Ford Invents Advocacy Philanthropy

  • Public-Policy Reform
  • 1966

From the time of the Gilded Age—when many political and journalistic careers were built by taking shots at robber barons—wealthy donors and large foundations tended to be skittish about taking up controversial political causes. It wasn’t until the 1960s that public-policy philanthropy became popular, and the individual who did the most to light that fire was Ford Foundation president McGeorge Bundy. Having moved into his post directly from the Johnson White House, it was a short step for Bundy to plunge his new employer into racial issues, ethnic politics, environmental lawsuits, poverty policy, and feminist litigation.

The foundation didn’t lobby directly, but formulated ideas and promoted strategies that would lead to legislation, regulations, and court cases advancing liberal policies like affirmative action, disarmament, and welfare transfers. Litigation by new “public-interest” legal groups was a special focus. (For some details, see the five Ford-related entries on this list between 1967 and 1972.)

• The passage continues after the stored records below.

Simulation summary

Q: What does DFT-r2SCAN give for DyPtGa [Pnma]?
A: The resistivity at room temperature with current parallel to a is 28 μΩ cm, the ρb(300 K) is 32 μΩ cm and the resistivity parallel to c at room temperature is 52 μΩ cm.

Task: estimate the HSE06 + SOC result for electrons in Y3Si6N11 [P4bm].
Answer: Seebeck coefficient at 900 K and a carrier concentration of 1e+18 cm⁻³ -754 μV/K, Seebeck coefficient at 900 K and a carrier concentration of 1e+19 cm⁻³ -556 μV/K, Seebeck coefficient at 900 K and a carrier concentration of 1e+20 cm⁻³ -357 μV/K and Seebeck coefficient at 900 K and a carrier concentration of 1e+21 cm⁻³ -157 μV/K

Q: What does r²SCAN + SOC give for p-type conduction in SnCuTm [No. 194] (remark: The undoped crystal's own electrons and holes change the coefficient by 10 μV/K or more up to 10²¹ per cm³ at 300 K, up to 10²¹ at 600 K and up to 10²¹ at 900 K, and the second set's often at heavier doping and lower temperature too. Those values, of which some even have their sign reversed, hang on the overlap, and on giving electrons and holes the same relaxation time. r2SCAN can close a real gap. In the DFT code and without spin-orbit coupling, HSE06 gives these bands no gap)?
A: The Seebeck coefficient at 600 K and a carrier concentration of 1e+18 cm⁻³ is -4 μV/K, the Seebeck coefficient at 600 K and a carrier concentration of 1e+19 cm⁻³ is -4 μV/K, the Seebeck coefficient at 600 K and a carrier concentration of 1e+20 cm⁻³ is -4 μV/K and the Seebeck coefficient at 600 K and a carrier concentration of 1e+21 cm⁻³ is -3 μV/K.

Task: estimate the DFT-r2SCAN result for Co2Ge [No. 62].
Answer: √⟨u_a²⟩ of Co at 298 K 0.075 angstrom, RMS atomic displacement (Co, b axis, 298 K) 0.072 angstrom, Co c-axis RMS displacement at 298 K 0.071 angstrom, √⟨u_a²⟩ of Ge at 298 K 0.080 angstrom, RMS atomic displacement (Ge, b axis, 298 K) 0.064 angstrom and Ge c-axis RMS displacement at 298 K 0.072 angstrom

The Council for Public Interest Law—which was created by the Ford Foundation specifically to help coordinate legal activism on the left—surveyed 86 groups pushing “public-interest law” in 1975. It found that 70 percent of them had popped up from1969-1974, when Ford was seeding this oyster bed. These groups reported receiving $61 million from donors during that five-year period, with more than half of that total coming from Ford itself. Fully 589 salaried attorneys were then employed by these 86 groups, which have since grown into even more potent policy-shapers like the Natural Resources Defense Council and the Center for Law and Social Policy.

Bundy viewed this effort as an extension of earlier policy-related maneuvering by Ford. In the 1950s and ’60s, Ford funding powered much of the urban renewal movement—which demolished slums, built new government-run subsidized housing, and launched an array of social programs for residents. Ford programs were picked up directly by Lyndon Johnson as germs of his “Great Society” expansion of welfare spending and social activism.

But the aggressiveness with which Bundy moved into advocacy philanthropy (including paying for enormous amounts of litigation) produced lots of friction and political backlash. Ford’s 1968 funding for radical community school boards in New York City, for instance, was a spectacular failure that inflamed race relations in that metro area for an entire generation. Resentment over what was viewed as the

Ford Foundation’s over-aggressive involvement in political questions spurred heavier regulation of foundations in the 1970s, and new controversy about whether charitable donations should even be tax deductible.